I adopted Lola through Great Dane Rescue Inc. in early November of 2017. As my first Great Dane, there was a lot of learning in the first couple of weeks. The intimidating size, infamous “zoomies” and her general busy nature were overwhelming, to say the least. It doesn’t help that she also had a jumbo-size, makeshift cone on her head due to a necessary tail amputation-making her presence in my average-sized Chicago apartment all the more ominous.
But she was equally overwhelmed by everything. She was greatly missing her Foster Mom, the wonderful Jennie in Nashville. She was somewhere between 1-2 years old, having spent the first part of her life in a seemingly sketchy breeder situation. She had babies. She had been bounced around 1-2 more times before landing in the wonderful hands of GDRI and then mine. Lola had experienced so much change in such a short amount of time, and it showed.

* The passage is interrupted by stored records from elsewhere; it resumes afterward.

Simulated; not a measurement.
{"reaction": "Ru(CH3)Cp(CO) + HI → RuH(CH3)CpI(CO)", "what": "Oxidative addition in the gas: the metal inserts into the I–H bond of HI.", "abbreviations": {"Cp": "cyclopentadienyl, C5H5"}, "about": "One reaction of two uncharged molecules in the gas. The first is a precursor for atomic layer or chemical vapour deposition, a fragment of one or the product of its earlier exchanges, and the other a co-reactant, etchant, by-product or radical that it may meet. Such reactions run where doses overlap, and are only analogues of those on a surface. The reaction was listed by rule, so the same pair may react faster in another way, and its molecules may never have been made. Each is taken as a monomer, though some, such as BH3 and many of Al's, dimerise. Formulas show which atoms are joined, and no multiple bonds.", "method": {"program": "PySCF 2.15.1, in Gaussian basis sets with density fitting. Elements beyond Kr have scalar-relativistic core potentials, and lighter ones no relativity.", "search": "The learned potential OrbMol-v2 searched each molecule's shapes, conformers and spins. It sought the path from random guesses with the bonds half made, and by drawing the free molecules together, and followed each saddle down on both sides. Isomers of one complex are taken to interconvert freely.", "structures": "The lowest few forms of each molecule and the lowest path's saddles were relaxed in ωB97X-D3(BJ), in def2-TZVP with def2-SVP on C and H. So were that path's intermediates, and the reactants' complex and the deepest one where the potential binds them by over 34 kJ/mol, in one whole spin. That functional also gave the harmonic vibrations (by finite differences), the dipoles, the Hirshfeld charges and the Mayer bond orders.", "energies": "Single points on those structures in def2-TZVPD, with no counterpoise correction. ωB97M-V is the main method, and each molecule has the spin that is lowest in it. Open shells are unrestricted, and so is a singlet saddle or d complex where ωB97X-D3(BJ) finds that lower. Those states were tested for stability only in that functional, from which the others start. r²SCAN has no exact exchange, and usually puts barriers too low. Spin–orbit coupling is left out, but for the levels of free O, OH and halogen atoms, which are from separate first-order PBE0 runs in our DFT code.", "thermal_terms": "Ideal gases at 1 bar, of rigid rotors with unscaled harmonic vibrations, each in one conformer. The entropy of modes under about 100 cm⁻¹ is damped by Grimme's formula. All the methods share these terms.", "rates": "Transition-state theory from the free reactants over each saddle, with Eckart's tunnelling. That is in series with their meeting, as hard spheres 5 Å across, and with the products' parting, by detailed balance with such a meeting (or for a single product, with its falling apart at kT/h). They're forward rates, in the limit of high pressure, with any complex in a steady state. An error of 10 kJ/mol changes one eightfold at 300 °C. The shared entropies' error can be tenfold too, and isn't in the spread."}, "known_errors": ["Against measurements on small molecules, ωB97M-V missed three of our five marks. Its reaction enthalpies are off by 7 kJ/mol on average (8%) in 27 cases with no transition metal, which passed, and by 20 (24%) in 14 with one, which missed. Its 16 rates of abstraction are off threefold on average, which passed. Its 12 other rates are off twentyfold, and their changes between like cases by 106%, which missed. The worst are its only two of transition metals: Ti(NMe2)4 with NH3 is ten million times too slow, for no known reason, and Fe(CO)4 with H2, which changes spin, 20,000 times too fast. Its 20 activation energies are off by 7 kJ/mol (42%), which missed. In that order CCSD(T), which lacks that Ti case, is off by 6%, 16%, elevenfold, eightfold and 21%. Four more cases have no calculated rate. Nearly all the rates are of silanes and germanes, and none is of Mo, W, Ru, Rh or Ir, nor of an exchange between centres, a silylation, an addition to an oxo or a transfer of O.", "In 47 random cases with a rate, most of them small, a separate search from other random starts gave one over ten times higher in 1 (2%), by 300,000 times, and over ten times lower in 2."], "molecules": {"Ru(CH3)Cp(CO)": {"spin": "singlet", "charges_e": ["Ru +0.32"], "dipole_D": 2.62, "symmetry_number": 1}, "HI": {"spin": "singlet", "reacting_bonds": ["I–H 1.61 Å, order 0.99"], "charges_e": ["I -0.06"], "dipole_D": 0.51, "symmetry_number": 1}, "RuH(CH3)CpI(CO)": {"spin": "singlet", "reacting_bonds": ["Ru–I 2.66 Å, order 0.90", "Ru–H 1.57 Å, order 0.76"], "charges_e": ["Ru +0.34"], "dipole_D": 5.88, "symmetry_number": 1}}, "the_parted_bond_in_the_product": "I–H 2.54 Å, order 0.04", "reaction_enthalpy_at_298_K_kJ_mol": {"ωB97M-V": -137.5, "PW6B95-D3(BJ)": -136.2, "PBE0-D3(BJ)": -147.3, "r²SCAN-D4": -150.6, "range": "14.4 kJ/mol, 10% of their mean size", "signs": "agree"}, "of_which_zero_point_kJ_mol": 18.4, "reaction_entropy_at_298_K_J_mol_K": -165.8, "ωB97M-V_reaction_free_energy_at_1_bar_kJ_mol": {"100 °C": -75.4, "200 °C": -58.6, "300 °C": -41.8, "400 °C": -25.0}, "paths": [{"whole_spin": "singlet", "tries": 80, "path": "The lowest found. A lower one may exist.", "stages": [{"no_barrier": "On the potential the free reactants can fall together into the product with no barrier. ωB97X-D3(BJ) single points at 25 places on that approach, from +6 to -158 kJ/mol over those molecules in their lowest spins, show none over 4 kJ/mol, though one between two of them wouldn't show, and that functional and basis tend to bind more than ωB97M-V does."}], "lowest_complexes_found": [{"what": "the reactants' complex", "enthalpy_over_the_free_reactants_at_298_K_kJ_mol": {"ωB97M-V": -71.4, "PW6B95-D3(BJ)": -71.2, "PBE0-D3(BJ)": -78.8, "r²SCAN-D4": -74.0, "range": "7.6 kJ/mol, 10% of their mean size", "signs": "agree"}, "entropy_at_298_K_J_mol_K": -149.3, "parting": ["I–H 1.62 Å, order 0.93"], "forming": ["Ru–I 2.60 Å, order 0.66", "Ru–H 3.37 Å, order 0.03"], "charge_on_the_first_reactants_atoms_e": -0.18}]}], "rates": {"no_saddle": "The methods enter only by the reaction's free energy, so their agreement says nothing of the rate's error.", "°C": [100, 200, 300, 400], "log10_rate_constant_cm3_per_molecule_and_s": {"hard spheres": [-9.6, -9.6, -9.5, -9.5]}, "ωB97M-V_log10_chance_per_collision": [0.0, 0.0, 0.0, 0.0], "ωB97M-V_limited_at_300_°C_by": "the reactants' meeting, so this is only a ceiling, and the need to line up can make the real rate far lower"}, "doubts": ["A single product has to lose its energy in collisions, so at a reactor's low pressure the rate can be far lower, or the product may fall apart in another way."], "run_times": ["search over shapes, conformers and spins, with the learned potential OrbMol-v2, 3 runs (2 to 19 atoms): 7 to 172 s each on 4 vCPUs (AMD EPYC, Intel Xeon).", "ωB97X-D3(BJ) relaxations and vibrations, and single points in four functionals, in PySCF, 2 runs (17 to 19 atoms): 2,009 to 2,994 s each on 8 vCPUs (AMD EPYC).", "ωB97X-D3(BJ) relaxations and vibrations, and single points in four functionals, in PySCF (2 atoms): 11 s on 4 vCPUs (AMD EPYC).", "search for a reaction's path, with the learned potential OrbMol-v2 (19 atoms): 531 s on 16 vCPUs (AMD EPYC).", "ωB97X-D3(BJ) single points along a path, in PySCF (19 atoms): 945 s on 8 vCPUs (AMD EPYC).", "ωB97X-D3(BJ) relaxation of a complex, its vibrations, and single points in four functionals, in PySCF (19 atoms): 2,843 s on 8 vCPUs (AMD EPYC)."]}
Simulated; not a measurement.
{"formula": "Pt6AlGe", "space_group": "P4/mmm", "property": "optical response and colour of a metal", "method": {"name": "r²SCAN", "program": "dft", "known_error": "In our tests on 21 metals, its reflectance near 633 nm missed the measured one by 4 percentage points in the median, but by 19 to 28 in copper, TiN and AuAl₂, and in an earlier test by 38 in VN."}, "notes": ["The spectrum is that of independent particles, without local fields or spin–orbit coupling. The free electrons' damping isn't calculated, but taken as 0.1 eV. The transitions between bands are smeared by 0.1 eV, and their lifetimes, which would smooth peaks and dips, are left out.", "A reflectance is a flat surface's at normal incidence, and the colour is that of its mirror reflection in daylight. They and ε are means over polarisations. The film is free-standing and has that mean ε, and the sunlight is AM1.5G. The sphere is far smaller than the wavelength, and a value for a range is a mean over photon energy.", "The lowest plasmon is taken as the first energy at which ε₁ rises through zero with an ε₂ under 2, or under 5 if that zero is sharp. The strongest peak of energy loss can lie far higher. Over 8 eV ε₁ often grazes zero, so the plasmon can be many eV wide, and another zero could have counted. Its energy hasn't been tested against measurement."], "structure": {"cell": {"a": 3.903, "c": 7.851}, "sites": [["Pt", "1a", 0, 0, 0], ["Pt", "1b", 0, 0, 0.5], ["Pt", "4i", 0, 0.5, 0.2451], ["Al", "1c", 0.5, 0.5, 0], ["Ge", "1d", 0.5, 0.5, 0.5]], "relaxed_in": "r²SCAN", "starting_structure": "a guess, made by putting other elements into another crystal's structure, and relaxing or resizing it with learned potentials"}, "values": {"unscreened_plasma_energy_of_free_electrons_eV": 3.05, "least_unscreened_plasma_energy_over_polarisations_eV": 2.99, "polarisation_of_plasmon_and_onset": "none, as they are those of the mean ε", "lowest_plasmon_eV": 21.44, "interband_onset_eV": null, "reflectance_percent": {"450 nm": 64, "550 nm": 60, "633 nm": 61, "650 nm": 61}, "permittivity_at_633_nm": {"ε1": 12, "ε2": 41}, "interband_ε2": {"0.5 eV": 11, "0.75 eV": 15, "1 eV": 18, "1.25 eV": 28, "1.5 eV": 32, "2 eV": 40, "3 eV": 21, "5 eV": 6.7}, "colour_CIELAB": {"L*": 82, "a*": 2, "b*": -3, "C*": 3}, "sunlight_absorbed_by_an_opaque_piece_percent": 42, "daylight_through_a_10_nm_film_percent": 11, "width_of_hyperbolic_range_eV": 0.0, "absorption_of_a_small_sphere_in_water_um2_per_um3": {"400 to 700 nm": 8.2, "700 to 1350 nm": 2.1}, "mean_interband_ε2_from_800_to_2500_nm": 21}, "ground_state": {"method": "r²SCAN", "program": "dft", "energy_above_hull_meV_per_atom": 40, "magnetic_order": "none"}, "notes_on_the_results": {"notes": ["The free electrons' plasma energy is 3.05 eV (3.1 across c and 3.0 along c). The mean ε₁ first rises through zero at 0.49 eV, but with an ε₂ of 18 that is too damped to count as a plasmon. The lowest zero that is sharp, or has little loss, is the plasmon at 21.44 eV.", "Up to 8 eV, the mean ε₂ of the transitions between bands has local peaks of 42 at 1.9 eV and 8.1 at 7.0 eV. It is already over 1 at 0.3 eV, the lowest energy that is looked at, so no onset is given. A clear window, in which it stays under 1 just above the plasmon, is looked for only where the plasmon lies under 5 eV.", "The absorption of a small sphere of it in water has no strong, clear peak between 0.5 and 5 eV, but rises to 71 μm² per μm³ by 5 eV. The sphere's plasmon needs ε₁ near −3.5 and a small ε₂.", "From 5.84 eV to 6.06 eV, ε₁ is negative for one polarisation and positive for another, and that is the widest of several such stretches. But to count as hyperbolic it has to be larger in size than ε₂ in both, and no such range is 0.05 eV wide. Within that stretch it comes nearest at 5.96 eV, where ε is −0.27 + 6.7i across c and 0.38 + 6.2i along c.", "The remaining notes are on the crystal's structure and ground state.", "Another structure of this formula, one built by analogy with a form of Pt₆GaGe, in space group I-42m, lies 30 meV per atom below the crystal."]}, "run_times": {"this_property": ["r²SCAN single point with independent-particle optics (8 atoms, 486 k-points, 131 bands, k·p interpolation between the k-points): 2.3 min on 4 vCPUs (Intel Xeon)."]}}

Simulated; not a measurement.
{"formula": "IrAl", "space_group": "Pm-3m", "property": "thermal expansion", "method": {"name": "the quasi-harmonic approximation to first order (Grüneisen's relation), by finite displacements in r²SCAN", "program": "The DFT code for the forces and stresses, with our own scripts for the phonons and their sums", "known_error": "In our test of r²SCAN on 24 metals, mostly elements, the mean coefficient near 300 K was typically 10% from the measured one, and nine in ten were within 27%."}, "notes": ["The phonons are frozen waves at 5 special wavevectors, in supercells of up to 8 atoms, with the crystal pulled and pushed by up to 0.8%.", "The modes and the stiffness are kept as at 0 K, so above 300 K a real crystal's coefficient usually rises further than these do.", "The full quasi-harmonic approximation, which lets the crystal soften as it swells and here, as a simplification, takes each frequency as a straight line in the strain, is no surer than the first order.", "In our test, a finer set of wavevectors typically moved the Grüneisen parameter of a group of modes by under 0.1, but by up to 0.4, and its mean frequency by up to 6%.", "The listed modes are at the volume of 0 K, and their Grüneisen parameters are for pressure from all sides. A single mode's is less sure than a group's, above all at a low frequency.", "Left out are defects, melting and other changes of phase, and any anharmonicity beyond the modes' shift with strain.", "A mean coefficient is over the directions, and at one temperature unless a range is named. The bulk moduli are Reuss's bound. Those at 0 and 300 K are the static lattice's at those temperatures' volumes, so they have only the softening that comes from swelling. The modes are grouped by frequency, and their Grüneisen parameters are weighted by heat capacity. Those, the thermal pressures and any compliances are at the volume of 0 K with zero-point motion, and the mean coefficient is the thermal pressure over three times the modulus there.", "Wavevectors q are in the reciprocal axes of the conventional cell.", "The values leave out spin–orbit coupling."], "values": {"mean_linear_expansion_at_300_K_1e-6_per_K": 7.6, "mean_linear_expansion_by_temperature_1e-6_per_K": {"100 K": 4.1, "200 K": 6.7, "300 K": 7.6, "400 K": 8.0, "500 K": 8.2, "700 K": 8.4, "1000 K": 8.6, "1300 K": 8.7}, "mean_linear_expansion_from_300_to_1000_K_1e-6_per_K": 8.3, "fully_quasi_harmonic_expansion_at_300_K_1e-6_per_K": 7.9, "electrons_part_of_expansion_1e-6_per_K": 0.1, "mean_gruneisen_parameter_at_300_K": 2.04, "mean_frequency_by_half_of_the_modes_cm-1": {"lower": 129, "upper": 330}, "gruneisen_parameter_by_half_of_the_modes": {"lower": 2.0, "upper": 2.0}, "part_of_mean_expansion_by_half_of_the_modes_1e-6_per_K": {"lower": 4.1, "upper": 3.4}, "thermal_pressure_at_300_K_MPa_per_K": 5.6, "zero_point_swelling_percent_of_volume": 0.41, "volume_at_300_K_Å3_per_atom": 13.52, "density_at_300_K_g_per_cm3": 13.46, "static_bulk_modulus_GPa": 250, "bulk_modulus_at_0_K_GPa": 246, "bulk_modulus_at_300_K_GPa": 242, "heat_capacity_at_constant_pressure_at_300_K_J_per_K_mol_atoms": 22.7, "specific_heat_at_300_K_J_per_g_K": 0.207, "electrons_part_of_heat_capacity_J_per_K_mol_atoms": 0.2, "calculated_wavevectors": [{"at": "q = (1/4, 0, 0)", "percent_of_zone": 12.5, "modes_as_cm-1_and_gruneisen_parameter": [[80, 2.0], [80, 2.0], [130, 2.0], [296, 2.17], [296, 2.17], [386, 1.81]]}, {"at": "q = (1/4, 1/4, 0)", "percent_of_zone": 25.0, "modes_as_cm-1_and_gruneisen_parameter": [[98, 2.1], [103, 1.6], [146, 2.2], [291, 2.16], [320, 2.22], [368, 1.7]]}, {"at": "q = (1/2, 1/4, 0)", "percent_of_zone": 25.0, "modes_as_cm-1_and_gruneisen_parameter": [[117, 2.2], [132, 2.1], [157, 1.8], [288, 2.12], [325, 2.09], [381, 1.81]]}, {"at": "q = (1/2, 1/4, 1/4)", "percent_of_zone": 25.0, "modes_as_cm-1_and_gruneisen_parameter": [[137, 1.9], [137, 2.5], [152, 1.8], [314, 2.22], [324, 1.89], [358, 1.91]]}, {"at": "q = (1/2, 1/2, 1/4)", "percent_of_zone": 12.5, "modes_as_cm-1_and_gruneisen_parameter": [[140, 2.5], [156, 2.0], [156, 2.0], [315, 2.0], [344, 2.01], [344, 2.01]]}]}, "measured": ["Measured: density 13.709 g/cm³ (X-ray)."], "structure": {"cell": {"a": 2.993}, "sites": [["Ir", "1a", 0, 0, 0], ["Al", "1b", 0.5, 0.5, 0.5]], "relaxed_in": "r²SCAN", "starting_structure": "a calculated one from the Materials Project"}, "ground_state": {"method": "r²SCAN", "program": "dft", "energy_above_hull_meV_per_atom": 0, "magnetic_order": "none"}, "notes_on_the_results": {"notes": ["The wavevectors were chosen by the learned potentials PET-OMAD and PET-MAD, which give 8.5 and 8.9 × 10⁻⁶/K for the mean coefficient, on structures that the potentials relaxed and DFT didn't. In our tests such a set typically missed a denser one's mean coefficient by 1%, and one time in ten by 4%.", "No mode at these wavevectors has a negative Grüneisen parameter.", "In DFT the crystal has no imaginary mode at the wavevectors that were calculated for these numbers, near the volume that zero-point motion gives it. The electrons are smeared by 0.25 eV, which can hide an instability that comes from states near the Fermi level. The crystal is stable throughout the zone in the learned potentials PET-OMAD, PET-MAD and PET-OMat, on structures that the potentials relaxed and DFT didn't.", "A separate calculation of its harmonic spectrum, by frozen waves, found no imaginary mode at its own wavevectors."]}, "run_times": {"this_property": ["The learned potential PET-OMAD, relaxation, and quasi-harmonic phonons in supercells (2-atom unit cell): 40 s on 4 vCPUs (AMD EPYC).", "The learned potential PET-MAD, relaxation, and quasi-harmonic phonons in supercells (2-atom unit cell): 47 s on 4 vCPUs (AMD EPYC).", "The learned potential PET-OMat, relaxation, and quasi-harmonic phonons in supercells (2-atom unit cell): 33 s on 4 vCPUs (AMD EPYC).", "r²SCAN single point, 16 runs: from 8 s (2 atoms, 8,788 k-points) to 29 s (8 atoms, 280 k-points) on 4 vCPUs (AMD EPYC), summing to 5.2 min.", "Together these used 29 vCPU-minutes."]}}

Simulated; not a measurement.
{"formula": "NdCl3·6H2O", "space_group": "P2/c", "property": "orbital make-up of the electronic states", "method": {"name": "r²SCAN+rVV10, with Löwdin's projections of the states", "program": "our DFT code", "known_error": "In our tests on 61 crystals, our DFT code and VASP agreed within 0.05 eV on a centre and 1 point on a share nine times in ten, but another choice of orbitals often changes a share by 10 to 60% of itself, and typically moves a centre by 0.1 eV, or by 0.3 for an early metal's d and 0.7 for a metal's p."}, "notes": ["Our DFT code projects the states on free atoms' orbitals, made orthogonal by Löwdin's method, and our own script averages over energy, so counts and shares are approximate.", "A shell's centre is the mean energy of the middle 80% of its filled states, over all its element's atoms, and its marks are the means around their 10% and 90% points. Its count includes its share of the bonds, so a formally empty shell has one too.", "What a shell has below the lowest energy that is counted, as in the 2s bands of N, O and F, is left out, so its count can be short.", "Energies are from the valence-band top, and states are counted down to −12 eV. A shell may have gaps between its marks, so its centre is a mean and needn't be a level. Weight in a distant band can pull a mark far out, and the centre too.", "The shares of the highest filled and the lowest empty state are means over any states that are degenerate with them. Those within 0.3 eV can differ, since a flatter band nearby can outweigh that state.", "The rest of the states lies in shells that aren't named, such as most elements' outer s, or in no orbital, as between the atoms. At the lowest empty state it is so large that the named shells are a poor description. Most metals' empty p shells aren't projected on, so their neighbours' counts and shares take in part of that weight.", "The d shell of Nd is wide enough to take in part of the neighbours' states, so its weight in the filled states can be too high.", "The remaining notes are on the crystal's structure and ground state.", "Nd is calculated as trivalent, with its 4f electrons held in the core, so their moment and levels are left out. Its PAW file is pslibrary's, regenerated with an added f projector that was set by agreement with VASP.", "The gap in r²SCAN+rVV10 is usually too narrow, but the 4f levels that are left out, above all Pr's and Tb's, can really lie inside a wide gap, and make the real one narrower still."], "structure": {"cell": {"a": 7.934, "b": 6.482, "c": 12.067, "beta": 127.47}, "sites": [["Nd", "2e", 0, 0.1491, 0.25], ["O", "4g", 0.0564, 0.4236, 0.1387], ["O", "4g", 0.273, 0.0448, 0.2229], ["O", "4g", 0.338, 0.3076, 0.441], ["H", "4g", 0.0298, 0.4505, 0.8931], ["H", "4g", 0.1992, 0.4697, 0.176], ["H", "4g", 0.2584, 0.0899, 0.1399], ["H", "4g", 0.3342, 0.093, 0.7428], ["H", "4g", 0.3767, 0.3472, 0.5319], ["H", "4g", 0.4704, 0.2589, 0.4608], ["Cl", "2f", 0.5, 0.6175, 0.25], ["Cl", "4g", 0.2065, 0.1734, 0.9489]], "relaxed_in": "r²SCAN+rVV10", "starting_structure": "a measured one from the Crystallography Open Database"}, "values": {"filled_shells": {"Nd 5d": {"electrons_per_atom": 1.1, "centre_eV": -2.69, "lower_mark_eV": -4.9, "upper_mark_eV": -0.6}, "O 2p": {"electrons_per_atom": 5.0, "centre_eV": -3.47, "lower_mark_eV": -6.9, "upper_mark_eV": -0.7}, "H 1s": {"electrons_per_atom": 0.4, "centre_eV": -6.16, "lower_mark_eV": -7.1, "upper_mark_eV": -3.1}, "Cl 3p": {"electrons_per_atom": 5.6, "centre_eV": -0.48, "lower_mark_eV": -1.6, "upper_mark_eV": -0.1}}, "shares_within_0.3_eV_of_the_valence_band_top_percent": {"Cl 3p": 78, "O 2p": 20, "H 1s": 1, "the rest": 1}, "shares_within_0.3_eV_of_the_conduction_band_bottom_percent": {"Nd 5d": 41, "H 1s": 23, "O 2p": 3, "Cl 3p": 2, "the rest": 32}, "shares_of_the_highest_filled_state_percent": {"Cl 3p": 75, "O 2p": 24, "H 1s": 1}, "shares_of_the_lowest_empty_state_percent": {"H 1s": 35, "Nd 5d": 13, "O 2p": 2, "Cl 3p": 1, "the rest": 49}}, "ground_state": {"method": "r²SCAN+rVV10", "program": "our DFT code", "energy_above_hull_meV_per_atom": 0, "magnetic_order_without_4f_moments": "none"}, "run_times": {"this_property": ["Our DFT code, r²SCAN+rVV10 single point with density of states (44 atoms, 48 k-points, 378-point k-mesh for the density of states): 62 s on 16 vCPUs (AMD EPYC)."]}}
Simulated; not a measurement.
{"formula": "BaNbF7", "space_group": "P2_1/m", "property": "orbital make-up of the electronic states", "method": {"name": "r²SCAN, with Löwdin's projections of the states", "program": "our DFT code", "known_error": "In our tests on 61 crystals, our DFT code and VASP agreed within 0.05 eV on a centre and 1 point on a share nine times in ten, but another choice of orbitals often changes a share by 10 to 60% of itself, and typically moves a centre by 0.1 eV, or by 0.3 for an early metal's d and 0.7 for a metal's p."}, "notes": ["Our DFT code projects the states on free atoms' orbitals, made orthogonal by Löwdin's method, and our own script averages over energy, so counts and shares are approximate.", "A shell's centre is the mean energy of the middle 80% of its filled states, over all its element's atoms, and its marks are the means around their 10% and 90% points. Its count includes its share of the bonds, so a formally empty shell has one too.", "What a shell has below the lowest energy that is counted, as in the 2s bands of N, O and F, is left out, so its count can be short.", "Energies are from the valence-band top, and states are counted down to −12 eV, or −17 for Ba 5p. A shell may have gaps between its marks, so its centre is a mean and needn't be a level. Weight in a distant band can pull a mark far out, and the centre too.", "The shares of the highest filled and the lowest empty state are means over any states that are degenerate with them. Those within 0.3 eV can differ, since a flatter band nearby can outweigh that state.", "The rest of the states lies in shells that aren't named, such as most elements' outer s, or in no orbital, as between the atoms. Most metals' empty p shells aren't projected on, so their neighbours' counts and shares take in part of that weight.", "The empty d shell of Ba is projected on for the shares, and not for the counts.", "The d shell of Ba is wide enough to take in part of the neighbours' states, so its weight in the filled states can be too high.", "These states are calculated without spin–orbit coupling, which would split Ba 5p.", "The remaining notes are on the crystal's structure and ground state.", "The gap of a halide in r²SCAN is typically 25 to 35% too narrow, by our tests."], "caution": "The crystal's structure or ground state is in some doubt; see the notes after the results.", "structure": {"cell": {"a": 4.989, "b": 7.508, "c": 7.003, "beta": 94.12}, "sites": [["Ba", "2e", 0.0343, 0.25, 0.313], ["Nb", "2e", 0.4566, 0.25, 0.7832], ["F", "2e", 0.1582, 0.25, 0.9426], ["F", "2e", 0.5787, 0.25, 0.5182], ["F", "2e", 0.6254, 0.25, 0.0447], ["F", "4f", 0.1967, 0.0797, 0.6466], ["F", "4f", 0.3336, 0.5364, 0.2112]], "relaxed_in": "r²SCAN", "starting_structure": "a guess, made by putting other elements into a known structure and scaling its cell"}, "values": {"filled_shells": {"Ba 5p": {"electrons_per_atom": 6.0, "centre_eV": -8.32, "lower_mark_eV": -8.4, "upper_mark_eV": -6.9}, "Nb 4d": {"electrons_per_atom": 2.1, "centre_eV": -3.49, "lower_mark_eV": -3.8, "upper_mark_eV": -2.9}, "F 2p": {"electrons_per_atom": 5.6, "centre_eV": -1.69, "lower_mark_eV": -3.6, "upper_mark_eV": -0.3}}, "shares_within_0.3_eV_of_the_valence_band_top_percent": {"F 2p": 99, "the rest": 1}, "shares_within_0.3_eV_of_the_conduction_band_bottom_percent": {"Nb 4d": 72, "F 2p": 21, "Ba 5d": 2, "the rest": 5}, "shares_of_the_highest_filled_state_percent": {"F 2p": 100}, "shares_of_the_lowest_empty_state_percent": {"Nb 4d": 71, "F 2p": 19, "Ba 5d": 4, "the rest": 6}}, "ground_state": {"method": "r²SCAN", "program": "our DFT code", "energy_above_hull_meV_per_atom": 8, "magnetic_order": "none"}, "notes_on_the_results": {"notes": ["The highest energy at which Ba 5p holds most of the states is −8.21 eV, and the next band begins 4.30 eV above that.", "The remaining notes are on the crystal's structure and ground state.", "The crystal lies 8 meV per atom above another structure of this formula, one built by analogy with a form of BaTaF₇, in space group Pa-3."]}, "run_times": {"this_property": ["Our DFT code, r²SCAN single point with density of states, 2 runs (18 atoms, 80 k-points, 704-point k-mesh for the density of states): 33 to 39 s each on 16 vCPUs (AMD EPYC).", "Of these, the runs added for the analysis of the shells (methods run: r²SCAN) used 8.8 vCPU-minutes.", "Of these, the runs added for the analysis of the band edges (methods run: r²SCAN) used 10 vCPU-minutes.", "A calculation may also rest on runs that weren't added for it."]}}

She was used to having four-legged friends to play with and keep the loneliness blues at bay. She went from rural Indiana to suburban Tennessee to semi-bustling Chicago. I knew rescuing was going to be a process, that she would be worth it and I would survive (although approximately 10 pairs of shoes did not) but the journey was no peanut-butter cake walk. So, it wasn’t long, approximately two days after I brought her home actually, before we had her first episode with separation anxiety. Potty messes on the floor. Destroyed possessions (both mine and hers). A couch cushion butchered a la Jack the Ripper. I had been gone for 45 minutes. I had a dog with separation anxiety prior, so I knew all the signs. I chalked it up to it being our first week, that she was scared and anxious and sad and that we’d keep working on it. Then one month passed. Two months. Three months. No improvement. I was a single person living in Chicago, and I couldn’t leave my house. I brought in dog behavior coaches. We purchased not one but two crates (destroyed beyond belief). I called countless trainers. I signed her up for daycare for the days I worked. I hired babysitters. I tried Kongs. Games. Classical piano playlists. TV. Nothing seemed to help.
I was chained to my home, now also lonely, depressed and anxious, during a pretty brutal Chicago winter. It wasn’t a pretty sight.
It breaks my heart to think of this now, but after one particularly disconcerting phone call with a dog trainer, I contacted GDRI about relinquishing her back to the rescue. I was convinced we weren’t the right fit, that the city was too much for my country girl, and that she would be better off somewhere else. I cried. A lot. Days passed. I was informed that they were looking for a foster home, and they’d be in touch. I cried some more.
The next day, I woke up with this sinking feeling that none of it was right. If I gave her up, I would be doing to her what she feared most and instigated the sole root of her separation anxiety-leaving and never coming back. So, I bought a Thundershirt, booked an appointment with my vet and emailed GDRI to say that I wasn’t giving up yet and that I’d keep in touch with her progress.
Fast forward to today, Lola has been on Prozac for about three months. She’s officially off the case-by-case Xanax and she’s nearly cured of her separation anxiety. I say nearly because she can still get up to no good occasionally-but what dog doesn’t. I’ve left her for up to 5 hours without so much as an overturned garbage can. Mostly, it’s a relief for me because she finally knows I will come home. No more abandonment, no more owners, no more heartbreak. She’s stuck with me whether she likes it or not.
GDRI went above and beyond to make that happen. Lyndsey recommended trying a mood stabilizer. Jennie was there to offer tips and suggestions (the gentle leader literally saved my life). I posted to the Facebook page and was flooded with incredibly helpful feedback from fellow Great Dane owners. I am so grateful for the amount of time and effort everyone in this little community has donated to help her and me on this crazy journey.
As I write this, Lola is laying at my feet on my deck. It’s a comfortable 80 degrees in Chicago, and she’s softly snoring as she tans herself in the sun with the occasional audible flatulence that will always make me laugh. She is my best friend, easily the best dog I’ve ever owned and my love for her grows with every passing day. She’s sweet, affectionate, loyal and immensely lovable. I can’t imagine life without her.